As one who has recently retired from farming, I lament the polarization and animosity that has developed in rural Manitoba over the expanding hog industry.  I fear that articles such as the May 1 editorial, “Hog money is good” can only serve to add fuel to the fire.

I find the editorial troubling for several reasons.  First of all, the author appears to build his case on the dubious assumptions that the hog industry is a primary factor in driving up land prices and that higher land prices are good for everyone.  Secondly, the author resorts to insulting those who take an opposing position.  They are referred to as “people with limited visions and aspirations.”  R.M. councillors who oppose the expansion of the hog industry are referred to as “less business-minded councillors”; those who support the industry as “smart R.M. councillors”.  Thirdly, he judges the motives of those who oppose the indiscriminate expansion of the industry, suggesting that they must be driven by jealousy.

The most troubling feature of the editorial, however, is the apparent underlying assumption that if it can be demonstrated that the industry contributes to the building of wealth, then no other factors need to be considered.  To overlook the contribution of the hog industry to the provincial economy would be a mistake.  However, to allow economic considerations to completely override ecological concerns doesn’t make sense either.  To accuse people of jealousy when they oppose construction of large hog barns near their place of residence is to add insult to injury.  The negative effects on the quality of life of people residing near large hog barns as well as the possibility of hog barns and slaughtering facilities negatively impacting surface and groundwater quality should not be ignored.

Although dialogue and debate can be useful, it can also be destructive and damaging.  The May 1 editorial strikes me as being totally one-sided and consequently can only contribute to polarization.  There was a time when I expected more from the editorial page of the Manitoba Co-operator.

• • • • • • •

Questions:
[1] Answer these questions from the letter on Manitoba's hog industry:
(a) What was the title of the May 1 editorial?
(b) What does the editorial call R.M. councillors who support the hog industry?
(c) On which publication's editorial page did the writer once expect more?
[2] According to the letter on Manitoba's hog industry, why can the May 1 editorial only contribute to polarization? Answer in one to three sentences.

Records supplied:
• • • • • • •

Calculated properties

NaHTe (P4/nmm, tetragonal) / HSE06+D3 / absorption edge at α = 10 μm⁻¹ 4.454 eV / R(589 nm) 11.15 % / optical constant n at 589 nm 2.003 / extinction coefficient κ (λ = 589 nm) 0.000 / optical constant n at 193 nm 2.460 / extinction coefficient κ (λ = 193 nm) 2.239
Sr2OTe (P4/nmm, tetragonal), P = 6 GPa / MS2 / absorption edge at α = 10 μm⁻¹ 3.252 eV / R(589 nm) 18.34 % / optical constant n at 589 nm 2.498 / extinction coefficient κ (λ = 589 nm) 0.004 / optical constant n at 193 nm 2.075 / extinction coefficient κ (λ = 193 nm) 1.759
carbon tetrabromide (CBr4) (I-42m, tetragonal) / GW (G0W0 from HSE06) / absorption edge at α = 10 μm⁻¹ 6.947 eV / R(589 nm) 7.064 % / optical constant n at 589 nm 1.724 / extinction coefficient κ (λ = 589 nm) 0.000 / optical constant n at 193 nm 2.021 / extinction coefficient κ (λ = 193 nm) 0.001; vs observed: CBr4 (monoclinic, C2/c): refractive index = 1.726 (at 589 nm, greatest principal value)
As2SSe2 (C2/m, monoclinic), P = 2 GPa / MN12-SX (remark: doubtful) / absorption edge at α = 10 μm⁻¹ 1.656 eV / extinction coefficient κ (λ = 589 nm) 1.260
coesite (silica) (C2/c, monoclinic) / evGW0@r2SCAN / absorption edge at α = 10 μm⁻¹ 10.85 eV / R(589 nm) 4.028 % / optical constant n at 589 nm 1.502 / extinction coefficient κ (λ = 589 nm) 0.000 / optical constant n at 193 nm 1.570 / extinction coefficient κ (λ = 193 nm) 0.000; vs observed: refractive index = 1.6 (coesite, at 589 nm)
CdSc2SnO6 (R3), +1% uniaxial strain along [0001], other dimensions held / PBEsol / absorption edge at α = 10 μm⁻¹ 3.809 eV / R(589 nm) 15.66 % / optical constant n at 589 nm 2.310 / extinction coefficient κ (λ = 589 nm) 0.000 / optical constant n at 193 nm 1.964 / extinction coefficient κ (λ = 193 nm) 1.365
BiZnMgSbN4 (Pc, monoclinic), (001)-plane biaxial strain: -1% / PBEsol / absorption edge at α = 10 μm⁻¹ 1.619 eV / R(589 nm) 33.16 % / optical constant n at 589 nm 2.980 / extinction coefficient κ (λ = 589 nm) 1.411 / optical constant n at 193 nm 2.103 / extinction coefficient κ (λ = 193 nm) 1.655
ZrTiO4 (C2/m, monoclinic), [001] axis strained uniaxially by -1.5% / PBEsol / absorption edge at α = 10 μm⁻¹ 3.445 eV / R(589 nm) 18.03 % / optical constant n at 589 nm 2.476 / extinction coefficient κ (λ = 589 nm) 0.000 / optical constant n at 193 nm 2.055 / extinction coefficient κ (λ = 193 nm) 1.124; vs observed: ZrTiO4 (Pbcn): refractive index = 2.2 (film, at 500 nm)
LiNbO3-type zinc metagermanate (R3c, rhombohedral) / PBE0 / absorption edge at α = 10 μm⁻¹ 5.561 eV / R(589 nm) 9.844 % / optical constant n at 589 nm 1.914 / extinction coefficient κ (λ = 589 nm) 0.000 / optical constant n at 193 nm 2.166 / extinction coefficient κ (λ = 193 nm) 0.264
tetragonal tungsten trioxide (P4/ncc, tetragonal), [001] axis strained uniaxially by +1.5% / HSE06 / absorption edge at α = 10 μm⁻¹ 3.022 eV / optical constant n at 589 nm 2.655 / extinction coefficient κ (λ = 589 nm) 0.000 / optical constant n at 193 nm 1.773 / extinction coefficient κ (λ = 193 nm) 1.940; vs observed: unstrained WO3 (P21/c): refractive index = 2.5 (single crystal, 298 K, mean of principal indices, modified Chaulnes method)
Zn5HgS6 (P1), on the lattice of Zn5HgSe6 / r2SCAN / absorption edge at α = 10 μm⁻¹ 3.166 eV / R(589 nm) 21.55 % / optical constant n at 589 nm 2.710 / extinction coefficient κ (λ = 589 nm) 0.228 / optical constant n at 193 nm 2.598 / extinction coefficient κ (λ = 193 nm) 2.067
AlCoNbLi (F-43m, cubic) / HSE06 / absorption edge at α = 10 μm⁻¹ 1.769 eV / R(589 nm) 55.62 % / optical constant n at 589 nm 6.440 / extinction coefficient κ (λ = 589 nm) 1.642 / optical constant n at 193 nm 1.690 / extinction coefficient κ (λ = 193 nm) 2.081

• • • • • • •

Answers to this exercise:
[1]
(a) "Hog money is good"
(b) "smart R.M. councillors"
(c) The Manitoba Co-operator

[2] The writer finds the editorial totally one-sided. Because of that, it can only add to the polarization.